In the first week, our friend fell by the wayside as work commitments subsumed his ambitions to write “that novel” he’d been dreaming of.

In the second week, my husband admitted that he’d hit a roadblock, and would not be continuing. (I’ve since learned this is what’s called the Triggering Event in story structure)

And there I was. The only one at the table at the cafe, in a race with time, in a challenge I’d not even embraced as my own. But at that very moment, when I realized I had written close to 20K words and was almost at the halfway mark, I knew I couldn’t give up. More than that, I didn’t want to give up. I was knee deep in my regency zombie story (I can’t say for sure whether I started this story before Steve Hockensmith started Pride and Prejudice and Zombies, but I’m going to give myself the benefit of the doubt and say that I did). I also really wanted to know how my story was going to turn out.
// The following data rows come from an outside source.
In₀.₃₇₅Al₀.₂₅Ga₀.₃₇₅As/Al₀.₁₈₇₅Ga₀.₈₁₂₅As₀.₈₇₅P₀.₁₂₅ interface on a (110) InP substrate / ML-HSE06 + SOC (remark: this method failed a lab check) / ΔE_c (Al₀.₁₈₇₅Ga₀.₈₁₂₅As₀.₈₇₅P₀.₁₂₅ relative to In₀.₃₇₅Al₀.₂₅Ga₀.₃₇₅As): -0.02 eV
InAlP (In fraction 0.75)/In₀.₄₃₇₅Al₀.₅Ga₀.₀₆₂₅As₀.₃₇₅P₀.₆₂₅ interface on a (001) InP substrate / ML-HSE06 + SOC (remark: this method failed a lab check) / ΔE_c (In₀.₄₃₇₅Al₀.₅Ga₀.₀₆₂₅As₀.₃₇₅P₀.₆₂₅ relative to In₀.₇₅Al₀.₂₅P): 0.09 eV
AlGaAs (Al fraction 0.4375)/In₀.₀₆₂₅Al₀.₅₆₂₅Ga₀.₃₇₅Sb interface on a (001) GaAs substrate / ML-HSE06 + SOC (remark: this method failed a lab check) / ΔE_c (In₀.₀₆₂₅Al₀.₅₆₂₅Ga₀.₃₇₅Sb relative to Al₀.₄₃₇₅Ga₀.₅₆₂₅As): -0.31 eV
In0.375Al0.1875Ga0.4375As/Zn0.75Cd0.25S0.8125Te0.1875 on InP(001) / ML-HSE06 + SOC (remark: this method failed a lab check) / ΔE_c (Zn₀.₇₅Cd₀.₂₅S₀.₈₁₂₅Te₀.₁₈₇₅ relative to In₀.₃₇₅Al₀.₁₈₇₅Ga₀.₄₃₇₅As): 0.25 eV
SiGe (Ge fraction 0.625)/SiGe (Ge fraction 0.0625) interface on a (001) Si₀.₅Ge₀.₅ substrate / ML-HSE06 + SOC (remark: this method failed a lab check) / ΔE_c (Si₀.₉₃₇₅Ge₀.₀₆₂₅ relative to Si₀.₃₇₅Ge₀.₆₂₅): -0.48 eV
In₀.₃₇₅Al₀.₄₃₇₅Ga₀.₁₈₇₅As₀.₃₁₂₅Sb₀.₆₈₇₅/Al₀.₈₇₅Ga₀.₁₂₅As₀.₅Sb₀.₅ interface on a (110) InAs substrate / ML-HSE06 + SOC (remark: this method failed a lab check) / ΔE_c (Al₀.₈₇₅Ga₀.₁₂₅As₀.₅Sb₀.₅ relative to In₀.₃₇₅Al₀.₄₃₇₅Ga₀.₁₈₇₅As₀.₃₁₂₅Sb₀.₆₈₇₅): 0.17 eV
InGaAs (In fraction 0.1875)/In₀.₃₁₂₅Al₀.₁₂₅Ga₀.₅₆₂₅P interface on a (110) Ge substrate / ML-HSE06 + SOC (remark: this method failed a lab check) / ΔE_c (In₀.₃₁₂₅Al₀.₁₂₅Ga₀.₅₆₂₅P relative to In₀.₁₈₇₅Ga₀.₈₁₂₅As): 0.45 eV
Al0.5Ga0.5As0.25P0.75/In0.75Ga0.25As on GaP(001) / ML-HSE06 + SOC (remark: this method failed a lab check) / ΔE_c (In₀.₇₅Ga₀.₂₅As relative to Al₀.₅Ga₀.₅As₀.₂₅P₀.₇₅): -0.53 eV
In₀.₆₂₅Al₀.₃₇₅As₀.₅₆₂₅P₀.₄₃₇₅/Al₀.₃₇₅Ga₀.₆₂₅As₀.₅Sb₀.₅ interface on a (001) InP substrate / ML-HSE06 + SOC (remark: this method failed a lab check) / ΔE_c (Al₀.₃₇₅Ga₀.₆₂₅As₀.₅Sb₀.₅ relative to In₀.₆₂₅Al₀.₃₇₅As₀.₅₆₂₅P₀.₄₃₇₅): 0.31 eV
In₀.₆₂₅Al₀.₁₈₇₅Ga₀.₁₈₇₅As/MgSSe (Se fraction 0.375) interface on a (001) GaAs substrate / ML-HSE06 + SOC (remark: this method failed a lab check) / ΔE_c (MgS₀.₆₂₅Se₀.₃₇₅ relative to In₀.₆₂₅Al₀.₁₈₇₅Ga₀.₁₈₇₅As): 0.74 eV
AlAsSb (Sb fraction 0.875)/In₀.₀₆₂₅Ga₀.₉₃₇₅As₀.₃₁₂₅Sb₀.₆₈₇₅ interface on a (001) GaSb substrate / ML-HSE06 + SOC (remark: this method failed a lab check) / ΔE_c (In₀.₀₆₂₅Ga₀.₉₃₇₅As₀.₃₁₂₅Sb₀.₆₈₇₅ relative to AlAs₀.₁₂₅Sb₀.₈₇₅): -0.77 eV
GaAs0.5Sb0.5/In0.0625Al0.5625Ga0.375As0.375Sb0.625 on InAs0.4375P0.5625(110) / ML-HSE06 + SOC (remark: this method failed a lab check) / ΔE_c (In₀.₀₆₂₅Al₀.₅₆₂₅Ga₀.₃₇₅As₀.₃₇₅Sb₀.₆₂₅ relative to GaAs₀.₅Sb₀.₅): 0.67 eV
InAs₀.₁₈₇₅P₀.₇₅Sb₀.₀₆₂₅/CdMgSe (Cd fraction 0.8125) interface on a (001) ZnTe substrate / ML-HSE06 + SOC (remark: this method failed a lab check) / ΔE_c (Cd₀.₈₁₂₅Mg₀.₁₈₇₅Se relative to InAs₀.₁₈₇₅P₀.₇₅Sb₀.₀₆₂₅): 0.15 eV
InGaN (In fraction 0.1875)/In₀.₂₅Al₀.₁₈₇₅Ga₀.₅₆₂₅N interface on a (0001) GaN substrate / ML-HSE06 + SOC (remark: this method failed a lab check) / ΔE_c (In₀.₂₅Al₀.₁₈₇₅Ga₀.₅₆₂₅N relative to In₀.₁₈₇₅Ga₀.₈₁₂₅N): 0.09 eV
SiGe (Ge fraction 0.75)/SiGe (Ge fraction 0.1875) interface on a (001) Si₀.₇₅Ge₀.₂₅ substrate / ML-HSE06 + SOC (remark: this method failed a lab check) / ΔE_c (Si₀.₈₁₂₅Ge₀.₁₈₇₅ relative to Si₀.₂₅Ge₀.₇₅): -0.28 eV
InAlSb (In fraction 0.25)/In₀.₂₅Al₀.₇₅As₀.₅Sb₀.₅ interface on a (001) InP substrate / ML-HSE06 + SOC (remark: this method failed a lab check) / ΔE_c (In₀.₂₅Al₀.₇₅As₀.₅Sb₀.₅ relative to In₀.₂₅Al₀.₇₅Sb): 0.13 eV
HgMgS (Hg fraction 0.0625)/ZnSe interface on a (110) Ge substrate / ML-HSE06 + SOC (remark: this method failed a lab check) / ΔE_c (ZnSe relative to Hg₀.₀₆₂₅Mg₀.₉₃₇₅S): -0.18 eV
AlGaAs (Al fraction 0.3125)/SiGe (Ge fraction 0.5) interface on a (001) Si₀.₆₂₅Ge₀.₃₇₅ substrate / ML-HSE06 + SOC (remark: this method failed a lab check) / ΔE_c (Si₀.₅Ge₀.₅ relative to Al₀.₃₁₂₅Ga₀.₆₈₇₅As): -0.24 eV
Hg0.1875Zn0.75Cd0.0625Te/GaAs0.625Sb0.375 on GaSb(110) / ML-HSE06 + SOC (remark: this method failed a lab check) / ΔE_c (GaAs₀.₆₂₅Sb₀.₃₇₅ relative to Hg₀.₁₈₇₅Zn₀.₇₅Cd₀.₀₆₂₅Te): -0.99 eV
In0.1875Al0.375Ga0.4375As/Al0.625Ga0.375As on GaAs(001) / ML-HSE06 + SOC (remark: this method failed a lab check) / ΔE_c (Al₀.₆₂₅Ga₀.₃₇₅As relative to In₀.₁₈₇₅Al₀.₃₇₅Ga₀.₄₃₇₅As): 0.11 eV
SiGe (Ge fraction 0.4375)/SiGe (Ge fraction 0.28125) interface on a (001) Si substrate / ML-HSE06 + SOC (remark: this method failed a lab check) / ΔE_c (Si₀.₇₁₈₇₅Ge₀.₂₈₁₂₅ relative to Si₀.₅₆₂₅Ge₀.₄₃₇₅): -0.06 eV
GaAsP (P fraction 0.1875)/InSb interface on a (001) InP substrate / ML-HSE06 + SOC (remark: this method failed a lab check) / ΔE_c (InSb relative to GaAs₀.₈₁₂₅P₀.₁₈₇₅): 0.13 eV
InAlP (In fraction 0.625)/Zn₀.₄₃₇₅Cd₀.₅₆₂₅S₀.₄₃₇₅Se₀.₅₆₂₅ interface on a (001) GaAs substrate / ML-HSE06 + SOC (remark: this method failed a lab check) / ΔE_c (Zn₀.₄₃₇₅Cd₀.₅₆₂₅S₀.₄₃₇₅Se₀.₅₆₂₅ relative to In₀.₆₂₅Al₀.₃₇₅P): -0.70 eV
Hg₀.₂₅Zn₀.₄₃₇₅Cd₀.₃₁₂₅Se/ZnSeTe (Te fraction 0.25) interface on a (110) Ge substrate / ML-HSE06 + SOC (remark: this method failed a lab check) / ΔE_c (ZnSe₀.₇₅Te₀.₂₅ relative to Hg₀.₂₅Zn₀.₄₃₇₅Cd₀.₃₁₂₅Se): 0.88 eV
In₀.₃₇₅Al₀.₁₂₅Ga₀.₅As/InGaP (In fraction 0.3125) interface on a (110) InP substrate / ML-HSE06 + SOC (remark: this method failed a lab check) / ΔE_c (In₀.₃₁₂₅Ga₀.₆₈₇₅P relative to In₀.₃₇₅Al₀.₁₂₅Ga₀.₅As): 0.16 eV
SiGe (Ge fraction 0.1875)/GaAsP (P fraction 0.4375) interface on a (001) Si₀.₉₆₈₇₅Sn₀.₀₃₁₂₅ substrate / ML-HSE06 + SOC (remark: this method failed a lab check) / ΔE_c (GaAs₀.₅₆₂₅P₀.₄₃₇₅ relative to Si₀.₈₁₂₅Ge₀.₁₈₇₅): 0.47 eV
AlGaSb (Al fraction 0.875)/InAlAs (In fraction 0.625) interface on a (110) GaSb substrate / ML-HSE06 + SOC (remark: this method failed a lab check) / ΔE_c (In₀.₆₂₅Al₀.₃₇₅As relative to Al₀.₈₇₅Ga₀.₁₂₅Sb): -1.07 eV
In0.125Al0.3125Ga0.5625N/AlN on AlN(0001) / ML-HSE06 + SOC (remark: this method failed a lab check) / ΔE_c (AlN relative to In₀.₁₂₅Al₀.₃₁₂₅Ga₀.₅₆₂₅N): 1.51 eV
HgCdTe (Hg fraction 0.5625)/HgMgTe (Hg fraction 0.125) interface on a (110) In₀.₆₈₇₅Al₀.₃₁₂₅Sb substrate / ML-HSE06 + SOC (remark: this method failed a lab check) / ΔE_c (Hg₀.₁₂₅Mg₀.₈₇₅Te relative to Hg₀.₅₆₂₅Cd₀.₄₃₇₅Te): 1.23 eV
In₀.₃₁₂₅Al₀.₃₇₅Ga₀.₃₁₂₅As₀.₂₅Sb₀.₇₅/AlGaSb (Al fraction 0.75) interface on a (110) InAs substrate / ML-HSE06 + SOC (remark: this method failed a lab check) / ΔE_c (Al₀.₇₅Ga₀.₂₅Sb relative to In₀.₃₁₂₅Al₀.₃₇₅Ga₀.₃₁₂₅As₀.₂₅Sb₀.₇₅): 0.35 eV
GaSb/InAlAs (In fraction 0.0625) interface on a (110) GaSb substrate / ML-HSE06 + SOC (remark: this method failed a lab check) / ΔE_c (In₀.₀₆₂₅Al₀.₉₃₇₅As relative to GaSb): -0.21 eV
Ge/AlP on Ge(110) / ML-HSE06 + SOC (remark: this method failed a lab check) / ΔE_c (AlP relative to Ge): -0.27 eV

I’d gotten my heroine in trouble and I was pretty sure she was smart enough to get herself out of it, when the time came. (I’ve learned that this is the 1st Turning Point in story structure)

Fast forward to the last day of November and I have 5K more words to write and my wonderful husband asks me to go a family dinner that night. I was torn. I wanted to write, but…I went to dinner that night with the family and did not finish my 50K, and I did not win NaNoWriMo 2005. (This is the 2nd Triggering Event, the Deepening of the Problem, and the 2nd Turning Point all rolled into one, if you are keeping up with story structure.)

But “it was the beginning of a beautiful relationship” to paraphrase that famous Casablanca line. I have finished every year since that first NaNoWriMo and have even tried my hand at Camp NaNoWriMo in April and July. I have written a regency zombie tale (mostly), women’s fiction, non-fiction, a story about the circus, and, most significantly, I started my epic fantasy novel. It took me three different years of NaNoWriMo to complete the first novel, The Song of All. But by that last round, in 2011, I not only had a 160K word novel that needed all kinds of editing, I also could no longer deny the fact that I had indeed become a writer. (This is what’s called the Resolution, where the heroine is transformed by her experiences and hopefully the reader is as well.)